Koka Deutar Har
By Nabakanta Barua
The title, Koka Deutar Har, translates to ‘Ancestral Bone’ or ‘Forefather’s Fossils’. The plot of the novel traces the story of the changing lives of a village inhabited in the valley of Kolong river of Assam, and how the people there respond to and grapple with ideas of modernity, ancestry and tradition. It follows the story of two feudal lords, and brothers-in-law – the royal Bhogai Barua and the nouveau riche Bakhar Bora, and how their disputes are mediated and determined by their relationships with their ancestry, represented through their grandmother, the familial matriarch. Although the writing is infused with Barua’s poetic style, he emphasises the historical authenticity of the period – the early nineteenth century, with all its power, pride, politics, traditions, and generational continuity.
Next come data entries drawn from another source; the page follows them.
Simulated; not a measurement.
{"formula": "C6H6CdN4", "space_group": "P-1", "property": "electric field gradients and quadrupole couplings", "method": {"name": "r²SCAN+rVV10", "program": "dft", "known_error": "In our tests on 74 crystals, 83 quadrupole couplings of various elements lay typically 10% from the measured ones, and within 25% four times in five, though small ones can be far off."}, "notes": ["The gradients are for atoms at rest. Vzz is the tensor's principal value of largest size. A coupling is the size of eQVzz/h, for the isotope's tabulated quadrupole moment Q (Stone, IAEA, INDC(NDS)-0833, 2021). A site's number counts its element's sites in the structure's order.", "Our tests had no ²H, and no ¹⁴N in a molecule. Where water or a CH₃, NH₃ or NH₄ group turns, a measured coupling is an average, and can be far smaller.", "The remaining notes are on the crystal's structure and ground state.", "The gap in r²SCAN+rVV10 is typically 20 to 30% too narrow, by our tests."], "caution": "Some of these results are doubtful; see the notes after them.", "values": {"sites": {"Cd1": {"Vzz_1e21_V_per_m2": 11.2, "asymmetry": 0.3}, "Cd2": {"Vzz_1e21_V_per_m2": -2.03, "asymmetry": 0.78}, "Cd3": {"Vzz_1e21_V_per_m2": -4.44, "asymmetry": 0.82}, "C1": {"Vzz_1e21_V_per_m2": -6.32, "asymmetry": 0.02}, "C2": {"Vzz_1e21_V_per_m2": -1.84, "asymmetry": 0.22}, "C3": {"Vzz_1e21_V_per_m2": -1.91, "asymmetry": 0.09}, "C4": {"Vzz_1e21_V_per_m2": 3.7, "asymmetry": 0.03}, "C5": {"Vzz_1e21_V_per_m2": -2.46, "asymmetry": 0.47}, "C6": {"Vzz_1e21_V_per_m2": -1.79, "asymmetry": 0.04}, "C7": {"Vzz_1e21_V_per_m2": -6.36, "asymmetry": 0.02}, "C8": {"Vzz_1e21_V_per_m2": 3.68, "asymmetry": 0.09}, "C9": {"Vzz_1e21_V_per_m2": -6.21, "asymmetry": 0.02}, "C10": {"Vzz_1e21_V_per_m2": -6.16, "asymmetry": 0.01}, "C11": {"Vzz_1e21_V_per_m2": -2.25, "asymmetry": 0.62}, "C12": {"Vzz_1e21_V_per_m2": -1.9, "asymmetry": 0.17}, "N1": {"Vzz_1e21_V_per_m2": -5.81, "asymmetry": 0.35, "Vzz_axis": "at 52° to its shortest bond (to C)", "isotope": "14N", "quadrupole_coupling_size_MHz": 2.87, "highest_NQR_line_MHz": 2.4}, "N2": {"Vzz_1e21_V_per_m2": -4.67, "asymmetry": 0.15, "Vzz_axis": "at 89° to its shortest bond (to C)", "isotope": "14N", "quadrupole_coupling_size_MHz": 2.31, "highest_NQR_line_MHz": 1.81}, "N3": {"Vzz_1e21_V_per_m2": -7.58, "asymmetry": 0.02, "Vzz_axis": "towards a neighbouring C", "isotope": "14N", "quadrupole_coupling_size_MHz": 3.74, "highest_NQR_line_MHz": 2.82}, "N4": {"Vzz_1e21_V_per_m2": -8.15, "asymmetry": 0.03, "Vzz_axis": "towards a neighbouring C", "isotope": "14N", "quadrupole_coupling_size_MHz": 4.03, "highest_NQR_line_MHz": 3.06}, "N5": {"Vzz_1e21_V_per_m2": -5.6, "asymmetry": 0.41, "Vzz_axis": "at 51° to its shortest bond (to C)", "isotope": "14N", "quadrupole_coupling_size_MHz": 2.77, "highest_NQR_line_MHz": 2.36}, "N6": {"Vzz_1e21_V_per_m2": -7.63, "asymmetry": 0.02, "Vzz_axis": "towards a neighbouring C", "isotope": "14N", "quadrupole_coupling_size_MHz": 3.77, "highest_NQR_line_MHz": 2.85}, "N7": {"Vzz_1e21_V_per_m2": -7.54, "asymmetry": 0.03, "Vzz_axis": "towards a neighbouring C", "isotope": "14N", "quadrupole_coupling_size_MHz": 3.72, "highest_NQR_line_MHz": 2.82}, "N8": {"Vzz_1e21_V_per_m2": -4.66, "asymmetry": 0.16, "Vzz_axis": "at 88° to its shortest bond (to C)", "isotope": "14N", "quadrupole_coupling_size_MHz": 2.3, "highest_NQR_line_MHz": 1.82}, "H1": {"Vzz_1e21_V_per_m2": 2.92, "asymmetry": 0.11, "isotope": "2H", "quadrupole_coupling_size_MHz": 0.202, "highest_NQR_line_MHz": 0.157}, "H2": {"Vzz_1e21_V_per_m2": 2.72, "asymmetry": 0.08, "isotope": "2H", "quadrupole_coupling_size_MHz": 0.188, "highest_NQR_line_MHz": 0.145}, "H3": {"Vzz_1e21_V_per_m2": 2.99, "asymmetry": 0.09, "isotope": "2H", "quadrupole_coupling_size_MHz": 0.207, "highest_NQR_line_MHz": 0.16}, "H4": {"Vzz_1e21_V_per_m2": 2.76, "asymmetry": 0.1, "isotope": "2H", "quadrupole_coupling_size_MHz": 0.191, "highest_NQR_line_MHz": 0.148}, "H5": {"Vzz_1e21_V_per_m2": 2.96, "asymmetry": 0.09, "isotope": "2H", "quadrupole_coupling_size_MHz": 0.205, "highest_NQR_line_MHz": 0.158}, "H6": {"Vzz_1e21_V_per_m2": 2.74, "asymmetry": 0.08, "isotope": "2H", "quadrupole_coupling_size_MHz": 0.189, "highest_NQR_line_MHz": 0.145}, "H7": {"Vzz_1e21_V_per_m2": 2.89, "asymmetry": 0.11, "isotope": "2H", "quadrupole_coupling_size_MHz": 0.2, "highest_NQR_line_MHz": 0.155}, "H8": {"Vzz_1e21_V_per_m2": 2.79, "asymmetry": 0.08, "isotope": "2H", "quadrupole_coupling_size_MHz": 0.193, "highest_NQR_line_MHz": 0.148}, "H9": {"Vzz_1e21_V_per_m2": 2.72, "asymmetry": 0.07, "isotope": "2H", "quadrupole_coupling_size_MHz": 0.188, "highest_NQR_line_MHz": 0.145}, "H10": {"Vzz_1e21_V_per_m2": 2.74, "asymmetry": 0.09, "isotope": "2H", "quadrupole_coupling_size_MHz": 0.19, "highest_NQR_line_MHz": 0.146}, "H11": {"Vzz_1e21_V_per_m2": 2.97, "asymmetry": 0.11, "isotope": "2H", "quadrupole_coupling_size_MHz": 0.205, "highest_NQR_line_MHz": 0.16}, "H12": {"Vzz_1e21_V_per_m2": 2.87, "asymmetry": 0.11, "isotope": "2H", "quadrupole_coupling_size_MHz": 0.198, "highest_NQR_line_MHz": 0.154}}}, "structure": {"cell": {"a": 8.02, "b": 8.535, "c": 13.694, "alpha": 88.8, "beta": 77.57, "gamma": 63.37}, "sites": [["Cd", "1a", 0, 0, 0], ["Cd", "1h", 0.5, 0.5, 0.5], ["Cd", "2i", 0.2652, 0.1163, 0.2987], ["C", "2i", 0.0343, 0.6831, 0.6304], ["C", "2i", 0.1129, 0.0418, 0.7561], ["C", "2i", 0.1913, 0.1979, 0.8407], ["C", "2i", 0.1679, 0.1426, 0.5849], ["C", "2i", 0.2148, 0.2427, 0.7439], ["C", "2i", 0.2338, 0.5739, 0.9109], ["C", "2i", 0.2584, 0.0817, 0.1408], ["C", "2i", 0.2664, 0.5398, 0.1779], ["C", "2i", 0.3223, 0.8635, 0.3653], ["C", "2i", 0.4348, 0.2297, 0.3463], ["C", "2i", 0.4138, 0.4579, 0.8593], ["C", "2i", 0.4206, 0.6886, 0.9223], ["N", "2i", 0.1264, 0.0733, 0.8474], ["N", "2i", 0.1642, 0.1421, 0.6913], ["N", "2i", 0.188, 0.5804, 0.591], ["N", "2i", 0.2179, 0.0637, 0.0669], ["N", "2i", 0.2401, 0.7173, 0.9502], ["N", "2i", 0.3675, 0.7309, 0.4014], ["N", "2i", 0.4889, 0.3065, 0.389], ["N", "2i", 0.4698, 0.4668, 0.1327], ["H", "2i", 0.0718, 0.9463, 0.7335], ["H", "2i", 0.0563, 0.2664, 0.5691], ["H", "2i", 0.101, 0.5656, 0.9208], ["H", "2i", 0.1446, 0.0337, 0.5627], ["H", "2i", 0.217, 0.2449, 0.9056], ["H", "2i", 0.1907, 0.6669, 0.15], ["H", "2i", 0.2595, 0.3353, 0.7078], ["H", "2i", 0.2142, 0.4505, 0.1569], ["H", "2i", 0.2428, 0.5539, 0.2594], ["H", "2i", 0.3074, 0.1258, 0.5426], ["H", "2i", 0.4701, 0.3322, 0.8178], ["H", "2i", 0.4755, 0.7767, 0.9396]], "relaxed_in": "r²SCAN+rVV10", "starting_structure": "a measured one from the Crystallography Open Database"}, "ground_state": {"method": "r²SCAN+rVV10", "program": "dft", "energy_above_hull_meV_per_atom": 231, "magnetic_order": "none"}, "notes_on_the_results": {"notes": ["By Löwdin's projections, N3's p orbital along the axis of Vzz holds 1.51 electrons, and the two across it 1.18 each on average; N4's p orbital along the axis of Vzz holds 1.51 electrons, and the two across it 1.18 each on average; N6's p orbital along the axis of Vzz holds 1.51 electrons, and the two across it 1.18 each on average. These counts move charge from anions to cations, so they compare only between sites with like neighbours, and to about 0.03 electron. In our tests such counts followed large changes of a gradient, but not always those of about 10%.", "Where the asymmetry is near 1, Vzz's sign and axis say little.", "The remaining notes are on the crystal's structure and ground state.", "Its volume ends 7% smaller than in the measured structure from which it began."]}, "run_times": {"this_property": ["r²SCAN+rVV10 single point with electric field gradients (68 atoms, 60 k-points): 40 s on 16 vCPUs (AMD EPYC).", "r²SCAN+rVV10 single point (68 atoms, 60 k-points): 53 s on 16 vCPUs (AMD EPYC).", "Together these used 25 vCPU-minutes."]}}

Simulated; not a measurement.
{"formula": "CsCuCl2", "space_group": "R-3m", "property": "orbital make-up of the electronic states", "method": {"name": "r²SCAN+rVV10, with Löwdin's projections of the states", "program": "our DFT code", "known_error": "In our tests on 61 crystals, our DFT code and VASP agreed within 0.05 eV on a centre and 1 point on a share nine times in ten, but another choice of orbitals often changes a share by 10 to 60% of itself, and typically moves a centre by 0.1 eV, or by 0.3 for an early metal's d and 0.7 for a metal's p."}, "notes": ["Our DFT code projects the states on free atoms' orbitals, made orthogonal by Löwdin's method, and our own script averages over energy, so counts and shares are approximate.", "A shell's centre is the mean energy of the middle 80% of its filled states, over all its element's atoms, and its marks are the means around their 10% and 90% points. Its count includes its share of the bonds, so a formally empty shell has one too.", "Energies are from the valence-band top, and states are counted down to −12 eV, or −17 for Cs 5p and Cl 3p. A shell may have gaps between its marks, so its centre is a mean and needn't be a level. Weight in a distant band can pull a mark far out, and the centre too.", "The shares of the highest filled and the lowest empty state are means over any states that are degenerate with them. Those within 0.3 eV can differ, since a flatter band nearby can outweigh that state.", "The empty d shell of Cs isn't projected on, so the other atoms' shares take in part of that weight.", "These states are calculated without spin–orbit coupling, which would split Cs 5p.", "The remaining notes are on the crystal's structure and ground state.", "r²SCAN binds monovalent Cu in halides too weakly against divalent Cu and the metal, by 0.3 to 0.5 eV for each Cu atom in our tests against measurement. So it makes the real CuCl, CuBr and CuI unstable, and halides with less Cu too stable.", "r²SCAN+rVV10 puts Cu's and Ag's filled d levels too high, so such a compound's gap is typically 1 to 2 eV too narrow, and can close."], "caution": "Some of these results are doubtful; see the notes after them.", "structure": {"cell": {"a": 5.43, "c": 21.145}, "sites": [["Cs", "3a", 0, 0, 0], ["Cu", "3b", 0, 0, 0.5], ["Cl", "6c", 0, 0, 0.4014]], "relaxed_in": "r²SCAN+rVV10", "starting_structure": "a calculated one from the Alexandria database"}, "values": {"filled_shells": {"Cs 5p": {"electrons_per_atom": 6.0, "centre_eV": -7.37, "lower_mark_eV": -7.4, "upper_mark_eV": -7.2}, "Cu 3d": {"electrons_per_atom": 9.7, "centre_eV": -0.39, "lower_mark_eV": -2.2, "upper_mark_eV": -0.1}, "Cl 3p": {"electrons_per_atom": 5.7, "centre_eV": -2.82, "lower_mark_eV": -4.1, "upper_mark_eV": -1.4}}, "shares_within_0.3_eV_of_the_valence_band_top_percent": {"Cu 3d": 75, "Cl 3p": 19, "the rest": 6}, "shares_within_0.3_eV_of_the_conduction_band_bottom_percent": {"Cu 3d": 9, "Cl 3p": 8, "the rest": 83}, "shares_of_the_highest_filled_state_percent": {"Cu 3d": 73, "Cl 3p": 26, "the rest": 1}, "shares_of_the_lowest_empty_state_percent": {"Cu 3d": 10, "Cl 3p": 6, "the rest": 84}}, "ground_state": {"method": "r²SCAN+rVV10", "program": "our DFT code", "energy_above_hull_meV_per_atom": 145, "magnetic_order": "none"}, "notes_on_the_results": {"notes": ["The highest energy at which Cs 5p holds most of the states is −7.29 eV, and the next band begins 2.65 eV above that.", "The rest of the states lies in shells that aren't named, such as most elements' outer s, or in no orbital, as between the atoms. At the conduction-band bottom it is so large that the named shells are a poor description. Most metals' empty p shells aren't projected on, so their neighbours' counts and shares take in part of that weight.", "The remaining notes are on the crystal's structure and ground state.", "Another structure of this formula, one built by analogy with a form of CsAgCl₂, in space group Cmcm, lies 112 meV per atom below the crystal."]}, "run_times": {"this_property": ["Our DFT code, r²SCAN+rVV10 single point with density of states (4 atoms, 6×6×6 k-mesh, 12×12×12 k-mesh for the density of states): 7 s on 16 vCPUs (Intel Xeon)."]}}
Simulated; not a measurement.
{"formula": "BiSeBr", "space_group": "Pnma", "property": "lattice thermal conductivity", "of": {"temperature_K": 600}, "method": {"name": "the phonons' Boltzmann equation with three-phonon, four-phonon and isotope scattering, and wave-like tunnelling between branches, on forces from r²SCAN+rVV10", "program": "The DFT code, phono3py 4.13 and FourPhonon 1.3, with our own scripts for the force constants", "known_error": "Our test against measurement left out runs that failed such a check."}, "notes": ["The crystal is taken as perfectly ordered, and any mixing of its elements on one kind of site, as in a solid solution, would usually lower the conductivity, and greatly if their masses differ widely.", "Wavevectors q are in the reciprocal axes of the conventional cell.", "The vibrations are calculated without spin–orbit coupling, which can shift them with such heavy atoms.", "The remaining notes are on the crystal's structure and ground state.", "Without spin–orbit coupling, the gap in r²SCAN+rVV10 of a compound of Pb, Bi or Po can be far wider than the real one, as it is in PbTe and Bi₂Te₃.", "With spin–orbit coupling a gap in r²SCAN+rVV10 is usually too narrow, so it needn't be nearer the real one than the gap without."], "caution": "Some of these results are doubtful; see the notes after them.", "values": {"conductivity_W_per_m_K": null}, "structure": {"cell": {"a": 8.295, "b": 4.114, "c": 10.473}, "sites": [["Bi", "4c", 0.1305, 0.25, 0.1336], ["Se", "4c", 0.3191, 0.25, 0.4513], ["Br", "4c", 0.0204, 0.25, 0.6863]], "relaxed_in": "r²SCAN+rVV10", "starting_structure": "a calculated one from the Materials Project"}, "ground_state": {"method": "r²SCAN+rVV10", "program": "dft", "energy_above_hull_meV_per_atom": 0, "magnetic_order": "none"}, "notes_on_the_results": {"notes": ["The conductivity isn't settled, since much of the heat would pass by tunnelling between modes, which this method overestimates in a crystal of weakly bound layers, chains or molecules.", "The solution itself came to 0.54 W/(m K), as a mean over directions. That and the figures below may be far off, and count as no values. The force constants were fitted to the forces in 118 randomly displaced supercells, with Born charges found by perturbation theory with r²SCAN.", "By direction, the solution came to 0.27 W/(m K) along a, 1.00 along b and 0.36 along c. The lowest isn't settled, since much of it is tunnelling between modes, which this method overestimates across weakly bound layers or chains. The middle principal value, 0.36, may be too high, since 30% of it is tunnelling between modes, which this method overestimates across weakly bound chains or molecules.", "The heat capacity is 1.38 MJ/(m³ K). In displacements as large as classical thermal motion's, the cubic forces are 25% of the harmonic ones. The strongest bonds set that figure, which says little of a loosely held atom. Over all the modes, most of which carry little heat, the phonons' widths are on average 7.7% of their frequencies. Four-phonon collisions make 23% of the scattering of those that carry the heat.", "Half of the heat is carried by phonons below 23 cm⁻¹, and nine tenths below 80, in a spectrum that reaches 194. Half is carried by free paths of over 5.7 nm, in modes that hold 1.8% of the heat capacity. Half is carried by phonons that are faster than 1.3 km/s, and half by those that live longer than 4.4 ps. These medians follow whichever modes still carry the heat, so more scattering can raise them.", "By frequency, in steps of 20 cm⁻¹ from zero, the shares of the heat are 42, 31, 14, 4, 4, 1 and 0%, with 5% above 140. By branch, counted from the lowest at each wavevector, the first 6 carry 21, 21, 23, 6, 4 and 3%, and the other 30 together 23%.", "These are the 8 modes with the largest shares of the heat on this mesh of 735 wavevectors, each with its number of equivalent wavevectors, its frequency, speed and lifetime, and their joint share: branch 3 at q = (0, 1/15, 0), ×2, 16 cm⁻¹, 2.9 km/s, 29 ps, 3.4%; branch 3 at q = (0, 1/15, 1/7), ×4, 18 cm⁻¹, 2.6 km/s, 16 ps, 2.5%; branch 2 at q = (1/7, 1/15, 1/7), ×8, 14 cm⁻¹, 1.5 km/s, 17 ps, 1.7%; branch 3 at q = (1/7, 1/15, 0), ×4, 18 cm⁻¹, 2.4 km/s, 10 ps, 1.5%; branch 3 at q = (0, 0, 1/7), ×2, 8 cm⁻¹, 1.8 km/s, 39 ps, 1.5%; branch 1 at q = (0, 1/15, 1/7), ×4, 9 cm⁻¹, 1.3 km/s, 37 ps, 1.4%; branch 2 at q = (0, 1/15, 0), ×2, 8 cm⁻¹, 1.5 km/s, 42 ps, 1.4%; branch 3 at q = (1/7, 1/15, 1/7), ×8, 21 cm⁻¹, 2.0 km/s, 7.5 ps, 1.3%. The modes nearest Γ also stand for the longer waves that the mesh misses, so their shares, and those of the lowest frequencies, depend on the mesh. The four-phonon rates are sampled at random, so the lifetime and share of a mode that is scattered mostly that way can be far off.", "It would be 25% higher without four-phonon scattering, the same with one isotope of each element, and 1% lower by relaxation times, which treat every collision as resisting the flow. Tunnelling between modes gives 22% of it, or 0.12 W/(m K), which is left out of the shares of the heat above. Our own correction for the longest sound waves, which phono3py's mesh samples poorly, gives 8% of the conductivity. In grains of 100 nm, whose walls scatter every phonon, it is 0.49 W/(m K), or 91% as much. That includes 0.12 W/(m K) of tunnelling, which was calculated again with the walls' scattering added to the modes' widths. Of the heat in those grains, tunnelling aside, half is carried below 26 cm⁻¹ and nine tenths below 87, and the lowest three branches carry 60%. Tunnelling isn't calculated again for the mean values without four-phonon scattering and with one isotope of each element, but is held at 0.12 W/(m K).", "By the fitted force constants, the lowest optical mode at Γ is 23 cm⁻¹, moving the atoms mostly along b, with 76% of its kinetic energy on Bi and 17% on Se; and the lowest mode of the waves that double the cell, at q = (1/2, 0, 1/2), is 15 cm⁻¹, with 62% of its kinetic energy on Bi, 22% on Se and 17% on Br. Under 40 cm⁻¹ the fit can be off by tens of cm⁻¹, and can hide a weak instability. A mode can be low because its atoms are heavy, so these shares needn't show which atom is held most loosely.", "At 600 K its phonons are strongly damped. Heat then also shifts their frequencies, which is left out, and can change the value by a third or more.", "A separate calculation of its harmonic spectrum, by frozen waves, found no imaginary mode at its own wavevectors."]}, "run_times": {"this_property": ["Drawing of randomly displaced supercells: 1 s on 4 vCPUs (AMD EPYC).", "r²SCAN+rVV10 single point, 122 runs: from 9 s (36 atoms, 2×2×2 k-mesh) to 55 s (60 atoms, 18 k-points) on 16 vCPUs, summing to 38 min.", "r²SCAN DFPT permittivity and Born charges with their ground state (12 atoms, 40 k-points, further k-points of its own for the field's response): 27 s on 16 vCPUs (AMD EPYC).", "phono3py and FourPhonon, phonon Boltzmann transport with three-phonon scattering and randomly sampled four-phonon processes, after a fit of force constants to given forces (12 atoms, 735 three-phonon q-points): 3.3 min on 16 vCPUs (AMD EPYC).", "Together these used 11 vCPU-hours."]}}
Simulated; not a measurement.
{"formula": "Y2Pt", "space_group": "Cmc2_1", "property": "relaxed structure and formation energy", "method": {"name": "r²SCAN", "program": "our DFT code", "known_error": "On alloys and other crystals with few anions or none in our tests, it missed measured formation enthalpies by 0.05 eV per atom and volumes by 1.5% on average. Its competing phases and elements may have used any of our builds. Put on one zero, their energies agreed within 0.13 meV per atom in nine of ten, but about one magnetic run in fifty ended in another state."}, "notes": ["A learned potential took the relaxation's first steps, and DFT finished it. No distortion of lower symmetry was looked for, except any that an order of spins or orbitals brings, so the crystal may be unstable against one.", "The values with spin–orbit coupling rest on a further run, with no atom moved and the spins started along c. All the others leave it out. In our tests on six compounds, our DFT code and VASP differed by 0.01 eV per atom on average in the coupling's effect on the formation energy.", "The hull is built from a list of measured and predicted phases of these elements, in the same method. Most of those were relaxed by a learned potential and then loosely by DFT, which in a few left the potential's cell as it was.", "In our tests the cohesive energies of 22 transition metals missed by 0.4 eV per atom on average, and a compound carries its elements' errors in proportion.", "The states at the Fermi level are averaged over about 0.1 eV.", "A label such as Y1 counts that element's sites, in the structure's order.", "The formation energy is relative to hcp Y (ferromagnetic in r²SCAN, unlike the real metal; the moments lower that metal by about 40 meV per Y atom) and fcc Pt."], "caution": "Some of these results are doubtful; see the notes after them.", "structure": {"cell": {"a": 3.731, "b": 12.473, "c": 6.764}, "sites": [["Y", "4a", 0, 0.0194, 0], ["Y", "4a", 0, 0.2858, 0.1748], ["Pt", "4a", 0, 0.3825, 0.7756]], "relaxed_in": "r²SCAN", "before_relaxation": {"source": "a calculated one from the Alexandria database", "space_group": "Cmc2_1", "cell": {"a": 3.767, "b": 12.414, "c": 6.77}, "sites": [["Y", "4a", 0, 0.0207, 0], ["Y", "4a", 0, 0.2873, 0.1762], ["Pt", "4a", 0, 0.3823, 0.7768]]}}, "values": {"formation_energy_eV_per_atom": -0.945, "energy_above_hull_meV_per_atom": 53, "cohesive_energy_eV_per_atom": 5.59, "band_gap_eV": 0.0, "states_at_fermi_level_per_eV_per_atom": 0.87, "unenhanced_sommerfeld_coefficient_mJ_per_K2_per_mol_of_atoms": 2.04, "density_g_per_cm3": 7.87, "volume_Å3_per_atom": 26.23, "magnetic_order": "antiferromagnetic", "kind_of_order_is_decided_in_this_method": true, "net_moment_μB_per_formula_unit": 0.0, "formation_energy_with_spin_orbit_eV_per_atom": -0.93, "band_gap_with_spin_orbit_eV": 0.0, "states_at_fermi_level_with_spin_orbit_per_eV_per_atom": 0.85, "dimensions_of_bonding": 3, "is_polar": true, "nearest_neighbours_Å": {"Y–Pt": 2.89}, "neighbours": {"Y1": "4 Pt (2 at 2.91 and 2 at 2.95 Å) and 9 Y at 3.42 to 3.77 Å", "Y2": "3 Pt (2 at 2.89 and 1 at 2.96 Å) and 7 Y at 3.53 to 3.77 Å", "Pt": "7 Y at 2.89 to 2.96 Å"}, "shortest_distances_of_other_pairs_Å": {"Pt–Pt": 3.73}, "lowest_mixture_of_other_formulas": [{"formula": "Y5Pt3", "space_group": "P4/ncc", "share_of_atoms": 0.533, "formation_energy_eV_per_atom": -1.088, "structure_is_from": "Alexandria"}, {"formula": "Y5Pt2", "space_group": "C2/c", "share_of_atoms": 0.467, "formation_energy_eV_per_atom": -0.857, "structure_is_from": "Alexandria"}], "energy_above_that_mixture_meV_per_atom": 35}, "notes_on_the_results": {"notes": ["The crystal lies 53 meV per atom above another structure of this formula, one from the Materials Project in space group Pnma. That structure has a formation energy of −0.998 eV per atom and 25.2 Å³ per atom, and is listed with 12 atoms in its primitive cell. On its own mesh of k-points, that structure's gap is zero in r²SCAN. The Materials Project or the COD lists a sample in that space group.", "Only some starts reach its moments, and DFT often gives such a metal moments that the real one lacks, so this one's may not be real."]}, "run_times": {"relaxation_and_ground_state": ["The learned potential PET-MAD, first guess at the structure, which DFT may not use (6 atoms): 9 s on 4 vCPUs (AMD EPYC).", "Our DFT code, r²SCAN single point, 18 runs: from 15 s (6 atoms, 240 k-points, light settings) to 1.8 min (6 atoms, 240 k-points, spin-polarised, light settings) on 4 vCPUs (Intel Xeon), summing to 14 min.", "Our DFT code, r²SCAN single point, 2 runs (spin-polarised): 28 s (12 atoms, 144 k-points, light settings) and 52 s (6 atoms, 600 k-points) on 16 vCPUs (Intel Xeon).", "Our DFT code, r²SCAN relaxation (6 atoms, 240 k-points, 6 steps): 35 s on 4 vCPUs (Intel Xeon).", "Our DFT code, r²SCAN relaxation (6 atoms, 240 k-points, spin-polarised, 5 steps): 58 s on 16 vCPUs (Intel Xeon).", "Our DFT code, r²SCAN single point with band energies (6 atoms, 600 k-points, bands at 377 k-points, spin-polarised): 55 s on 16 vCPUs (Intel Xeon).", "Our DFT code, r²SCAN single point with density of states (6 atoms, 144 k-points, 1,152-point k-mesh for the density of states, spin-polarised): 34 s on 16 vCPUs (Intel Xeon).", "Our DFT code, r²SCAN+SOC single point with density of states (6 atoms, 144 k-points, 1,152-point k-mesh for the density of states): 58 s on 16 vCPUs (Intel Xeon).", "Together these used 2.3 vCPU-hours."]}}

In the words of Assamese critic Amrit Jyoti Mahanta, Barua, in the novel “enjoy[s] losing himself in that great motion which is cosmic, universal, and at the same time personal”. Kokadeutar Har received the Sahitya Akademi Award in 1975.
About the Author
Nabakanta Barua (1926-2002), also known as Ekhud Kokaideo, was an eminent Assamese author and poet. Barua’s contribution to Assamese art and literature came through his academic work in Cotton College, his translations of many Western and Bengali authors and poets into Assamese, his presidency of the Assam Sahitya Sabha and of course, in his vast collections of poetry, essays, novels, and children’s literature (a total of 39 books). He was recognized for these immense contributions most famously through being awarded the Padma Bhushan in 1976. Along with Amulya Barua and Hem Barua, he is considered to be one of the founders of the renaissance of modern poetry in the state.